Does higher FX purchases mean more rouble dependence on OFZ flows?
FX purchases in May were less than expected, probably due to temporary issues with the Druzhba oil pipeline, but suggest an increase vs. April and imply complete sterilisation of the current account. We think this favours RUB depreciation in the months ahead unless foreign capital continues to flow into Russia's rouble-denominated local state bonds
The Russian finance ministry announced that it will spend RUB 301 billion (an equivalent of $4.6 billion at the current FX rate) for FX purchases between 14 May and 6 June, as per the budget rule.

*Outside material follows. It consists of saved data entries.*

Relaxed structures: Sc3InC

In Sc3InC, one C atom in 7 was replaced by B or P. All runs used one cell of 35 atoms, in which the atoms and the lattice relaxed.

Sc3InC (R-3m), relaxed in HSE06:
{"group": "R-3m", "cell": {"a": 6.417, "c": 7.86}, "sites": [["C", "3b", 0, 0, 0.5], ["In", "3a", 0, 0, 0], ["Sc", "9e", 0, 0.5, 0]]}

B substituting for C in Sc3InC (R-3m), 1 in 7, relaxed in r2SCAN:
{"group": "R-3", "cell": {"a": 17.071, "c": 7.9}, "sites": [["B", "3a", 0, 0, 0], ["C", "18f", 0.0481, 0.8088, 0.6648], ["In", "3b", 0, 0, 0.5], ["In", "18f", 0.0477, 0.8095, 0.1666], ["Sc", "9d", 0, 0.5, 0.5], ["Sc", "18f", 0.0238, 0.4045, 0.8341], ["Sc", "18f", 0.0242, 0.9033, 0.8308], ["Sc", "18f", 0.0715, 0.2148, 0.5]]}

B substituting for C in Sc3InC (R-3m), 1 in 7, relaxed in PBEsol:
{"group": "R-3", "cell": {"a": 16.916, "c": 7.829}, "sites": [["B", "3a", 0, 0, 0], ["C", "18f", 0.0481, 0.8088, 0.6648], ["In", "3b", 0, 0, 0.5], ["In", "18f", 0.0477, 0.8095, 0.1665], ["Sc", "9d", 0, 0.5, 0.5], ["Sc", "18f", 0.0238, 0.4045, 0.8341], ["Sc", "18f", 0.0243, 0.9031, 0.8306], ["Sc", "18f", 0.0715, 0.2148, 0.5]]}

B substituting for C in Sc3InC (R-3m), 1 in 7, relaxed in HSE06:
{"group": "R-3", "cell": {"a": 17.054, "c": 7.893}, "sites": [["B", "3a", 0, 0, 0], ["C", "18f", 0.0481, 0.8088, 0.6648], ["In", "3b", 0, 0, 0.5], ["In", "18f", 0.0477, 0.8094, 0.1666], ["Sc", "9d", 0, 0.5, 0.5], ["Sc", "18f", 0.0238, 0.4045, 0.8341], ["Sc", "18f", 0.0242, 0.9035, 0.8309], ["Sc", "18f", 0.0714, 0.2147, 0.5]]}

P substituting for C in Sc3InC (R-3m), 1 in 7, relaxed in r2SCAN:
{"group": "R-3", "cell": {"a": 17.179, "c": 7.952}, "sites": [["C", "18f", 0.0486, 0.8077, 0.6619], ["In", "3b", 0, 0, 0.5], ["In", "18f", 0.0475, 0.8101, 0.1658], ["P", "3a", 0, 0, 0], ["Sc", "9d", 0, 0.5, 0.5], ["Sc", "18f", 0.0236, 0.4036, 0.8362], ["Sc", "18f", 0.0255, 0.898, 0.8207], ["Sc", "18f", 0.0721, 0.2164, 0.5]]}

P substituting for C in Sc3InC (R-3m), 1 in 7, relaxed in PBEsol:
{"group": "R-3", "cell": {"a": 17.022, "c": 7.88}, "sites": [["C", "18f", 0.0487, 0.8075, 0.6615], ["In", "3b", 0, 0, 0.5], ["In", "18f", 0.0475, 0.8102, 0.1656], ["P", "3a", 0, 0, 0], ["Sc", "9d", 0, 0.5, 0.5], ["Sc", "18f", 0.0237, 0.4037, 0.8366], ["Sc", "18f", 0.0255, 0.898, 0.8207], ["Sc", "18f", 0.0721, 0.2164, 0.5]]}

P substituting for C in Sc3InC (R-3m), 1 in 7, relaxed in HSE06:
{"group": "R-3", "cell": {"a": 17.159, "c": 7.943}, "sites": [["C", "18f", 0.0486, 0.8077, 0.6619], ["In", "3b", 0, 0, 0.5], ["In", "18f", 0.0475, 0.8101, 0.1658], ["P", "3a", 0, 0, 0], ["Sc", "9d", 0, 0.5, 0.5], ["Sc", "18f", 0.0236, 0.4036, 0.8363], ["Sc", "18f", 0.0256, 0.898, 0.8206], ["Sc", "18f", 0.0721, 0.2164, 0.5]]}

Even though below expectations, the volume of total FX purchases will still be a $0.5 billion increase in May vs April
The amount includes the RUB 314 billion in extra fuel revenues of the budget expected in May and the RUB 14 billion downward revision in the extra fuel revenues for April. Combined with the August-December 2018 backlog, when the Bank of Russia put market purchases on hold, the total amount of FX purchased on the market will be $5.4 billion in May, up from the $4.9 billion seen in April.
301 bn |
Minfin's FX purchases for May in roublesUp from RUB 255 billion in April |
Lower than expected |
In our view, the oil and gas revenues expected by the ministry of finance for May are lower than what the oil prices suggest. In part, this deviation may be partly explained by the temporary outages in the crude oil supply to Europe at the end of April and early-May via the Druzhba pipeline, which accounts for 20% of Russia's oil exports. According to our estimates, those delayed exports have cost the budget up to RUB 25 bn of undercollected revenues. However, given the substitution of the supplies with the sea tankers and the gradual return of the Druzhba, export deliveries and the budget revenues may catch up later.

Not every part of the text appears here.